KARL3

Bug #1338271
Comment #11

Comment 11 for bug 1338271

Revision history for this message

Paul Everitt (paul-agendaless) wrote on 2014-07-10: Re: [Bug 1338271] Re: Analyze OSF DB to estimate win by not caching extracted text

#11

I really like the idea of the upper limit at 64k.

Would you prefer to make a new ticket for actually doing something, or modify this ticket.

--Paul

On Jul 10, 2014, at 11:22 AM, Chris Rossi <email address hidden> wrote:

> It's not.
>
>
> On Thu, Jul 10, 2014 at 11:05 AM, Paul Everitt <email address hidden> wrote:
>
>> In theory, to the extent that we care about database size, the
>> extracted_text inflation is more severe in the repozitory database, *if*
>> extracted_text is even part of what gets serialized.
>>
>> --Paul
>>
>> On Jul 10, 2014, at 10:15 AM, Chris Rossi <email address hidden>
>> wrote:
>>
>>> So I wrote a couple of scripts, attached, to take a look at what
>>> extracted text we have in the database. The most useful way of looking
>>> at it that I could figure was to look at a histogram that shows
>>> distribution of objects by their cached data size. Here's the result of
>>> that analysis:
>>>
>>> chris@curiosity:~/proj/karl/dev$ python histogram.py
>>> total_objects: 70093
>>> total_bytes: 1.80g
>>> median size: 7.21k
>>> distribution:
>>> 1k: 11389
>>> 4k: 13862
>>> 16k: 23052
>>> 64k: 15637
>>> 256k: 4958
>>> 1m: 1134
>>> 4m: 59
>>> 16m: 2
>>>
>>> What we see here is there are 70k documents that have any extracted text
>>> at all. Of those, the vast majority are under 64kb with a median of
>>> about 7kb.

-*-*-

> **TASK LIST**
a) Answer these questions using the bug thread.
(i) What upper limit does Paul Everitt say he really likes?
(ii) What median size did the histogram script report?
(iii) How many objects fall in the 16m bucket of the distribution?
b) For each statement, say whether it agrees with the bug thread, and quote the words that decide it.
(i) The histogram shows more objects in the 64k bucket than in the 16k bucket.
(ii) The script reported a total of 70093 objects.
(iii) Paul Everitt asks whether to make a new ticket or modify the current one.

-*-*-

First-principles data

Al2Au4Cu3 [C2/m] / r²SCAN / elastic constant (C11): 200 GPa / elastic constant (C12): 143 GPa / elastic constant (C13): 117 GPa / elastic constant (C22): 199 GPa / elastic constant (C23): 121 GPa / elastic constant (C33): 218 GPa
BiTi6Sb [Amm2] / r²SCAN / elastic constant (C11): 206 GPa / elastic constant (C12): 84.5 GPa / elastic constant (C13): 51.2 GPa / elastic constant (C22): 171 GPa / elastic constant (C23): 78.5 GPa / elastic constant (C33): 184 GPa
Cu2VO7As [Cm] / r²SCAN / elastic constant (C46): 19.1 GPa
Pt3Co3V2 [Pmmm] / r²SCAN / elastic constant (C11): 340 GPa / elastic constant (C12): 143 GPa / elastic constant (C13): 136 GPa / elastic constant (C22): 335 GPa / elastic constant (C23): 161 GPa / elastic constant (C33): 266 GPa
IrIn6Se2S [P1] / r2SCAN+rVV10 / elastic constant (C45): -2.8 GPa / elastic constant (C46): 1.6 GPa / elastic constant (C56): -2.9 GPa
Rh3MnY2 [R-3m] / r²SCAN / elastic constant (C11): 213 GPa / elastic constant (C12): 76.1 GPa / elastic constant (C13): 96.3 GPa / elastic constant (C33): 238 GPa / elastic constant (C44): 32.0 GPa / elastic constant (C14): 8.5 GPa
Al8Mn4Gd [I4/mmm] / r²SCAN / elastic constant (C11): 232 GPa / elastic constant (C12): 33.6 GPa / elastic constant (C13): 35.8 GPa / elastic constant (C33): 207 GPa / elastic constant (C44): 73.9 GPa / elastic constant (C66): 61.9 GPa
Na5P3O10·6H2O [P-1] / r2SCAN+rVV10 / elastic constant (C24): -1.5 GPa / elastic constant (C25): 2.9 GPa / elastic constant (C26): 1.2 GPa / elastic constant (C34): 1.8 GPa / elastic constant (C35): 4.5 GPa / elastic constant (C36): -0.1 GPa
Calculated properties

At the r²SCAN level, tetragonal AlTlAu$_2$Th in P4/nmm shows an enthalpy of formation of -0.55 eV atom⁻¹.
At the r²SCAN level, monoclinic CaBa$_3$Li$_2$Si$_2$N$_6$ in Cc shows a volume per atom of 16.1 A^3/atom.
At the r²SCAN level, the (0001) face of rhombohedral Pd$_3$Na$_2$RbP$_2$ in R-3m (remark: on (0001), S nearest to Na and Rb, H to P) shows an activation barrier E$_a$ for H$_2$S(ads) dissociation calculated with the r2SCAN functional of 0.04 eV and a DFT-r2SCAN transition-state energy for bond cleavage in H$_2$S of -0.51 eV.
According to r²SCAN, the point defect C$_{\mathrm{i}}$ in hexagonal In$_2$Ni$_3$Ge in P6/mmm has an E$_b$ of one added C atom of -2.69 eV, a change in cell volume induced by one extra carbon atom of 15.1 Å³ and a change in total magnetic moment of the cell on adding one C atom of -3.95 μB.
According to r²SCAN, hexagonal Al$_{14}$Th$_6$Y$_2$KTe$_2$ in P-6m2 has a density of 5.89 g/cm3, a cohesive energy E$_c$ of 4.64 eV atom⁻¹ and a DOS at E$_F$ of 0.37 per eV per atom.
At the HSE level, PtIn2Te2Se2 in P3m1 shows a computed minimum direct band gap of 1.10 eV and a computed band gap with SOC of 0.68 eV.
At the derived from HSE06, and from the study of self-trapping (r2SCAN+rVV10, with the carrier's self-interaction removed), with any spin-orbit correction level, orthorhombic V$_2$TeO$_7$ in Pca2$_1$ shows a computed separation of the self-trapped hole level from the CBM (any SOC correction included in the gap) of 1.59 eV.
At the r2SCAN+rVV10 level, tetragonal GaAuTe$_2$ in I-42d shows a magnetic moment of 0.00 μB per atom.
At the HSE level, triclinic K$_2$Si$_4$O$_9$ in P-1 shows a computed minimum direct band gap of 5.85 eV.
At the r²SCAN level, orthorhombic Ti$_{10}$Si$_5$Te$_2$ in Ccce shows a computed bandgap of 0.00 eV.
According to r²SCAN, hexagonal Ag$_3$NaGe$_2$O$_6$ in P6$_3$/mcm has an enthalpy of formation of -1.26 eV atom⁻¹.
According to r²SCAN, orthorhombic NbZrCs$_3$As$_4$ in P2$_1$2$_1$2$_1$ has a density of 4.09 g/cm3, an E$_{compound}$ − E$_{competing}$ phases of 75 meV/atom and a cohesive energy E$_c$ of 3.58 eV atom⁻¹.
At the HSE level, Si27O52 in C2 shows a computed bandgap of 5.72 eV.
According to r²SCAN, the (010) face of orthorhombic IrGe in Pnma has a surface energy σ of 1.72 J m-2.
At the r²SCAN level, rhombohedral Co$_4$Fe$_5$Si in R-3m shows a shear modulus of 122 GPa and an E of 308 GPa.
At the HSE level, cubic Y$_2$NH$_3$ in Pn-3m shows a computed minimum direct band gap of 1.59 eV and a computed band gap with SOC of 0.88 eV.
According to r²SCAN, triclinic V$_4$NbPa$_3$ThSi$_3$O$_{28}$ in P1 has a shear modulus of 24 GPa and an E of 65 GPa.
At the HSE level, monoclinic ZrHfCa$_2$O$_6$ in P2$_1$/c shows a magnetic moment of 0.00 μB per atom.
According to r2SCAN+U, monoclinic V$_4$Cu$_2$O$_9$ in C2/c has a bulk elastic modulus of 120 GPa.
According to r²SCAN, tetragonal Fe$_3$B in I-4 has a maximum atomic magnetic moment μ$_{max}$ of 2.65 μB, a saturation magnetic polarisation J$_s$ of 2.15 T, a magnitude of the spin polarisation of the Fermi-level density of states of 33 % and an energy by which FM order is favored over the best competing order of 127 meV per magnetic atom. As measured, it has a saturation magnetisation of 1.62 T (tetragonal, 298 K).
According to r²SCAN, orthorhombic VNbO$_5$ in Pnma has a density of 3.22 g/cm3, an E$_{compound}$ − E$_{competing}$ phases of -41 meV/atom and a cohesive energy E$_c$ of 6.31 eV atom⁻¹.
According to r²SCAN, the point defect O$_{\mathrm{i}}$ in tetragonal Zr$_2$Sb in I4/mmm has a change in total magnetic moment of the cell on adding one O atom of 0.00 μB.
At the r²SCAN level, orthorhombic Ga$_3$Ir$_2$Ba$_3$ in Cmcm shows a magnetic moment of 0.00 μB per atom.
According to RPBE, the (001) face of tetragonal Co$_4$Fe$_3$Ge in P4/mmm (slab: large) has a RPBE adsorption energy of N of -0.54 eV.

-*-*-

> **SOLUTIONS TO THE EXERCISE**
a)
(i) 64k
(ii) 7.21k
(iii) 2

b)
(i) No: "16k: 23052" and "64k: 15637"
(ii) Yes: "total_objects: 70093"
(iii) Yes: "Would you prefer to make a new ticket for actually doing something, or modify this ticket."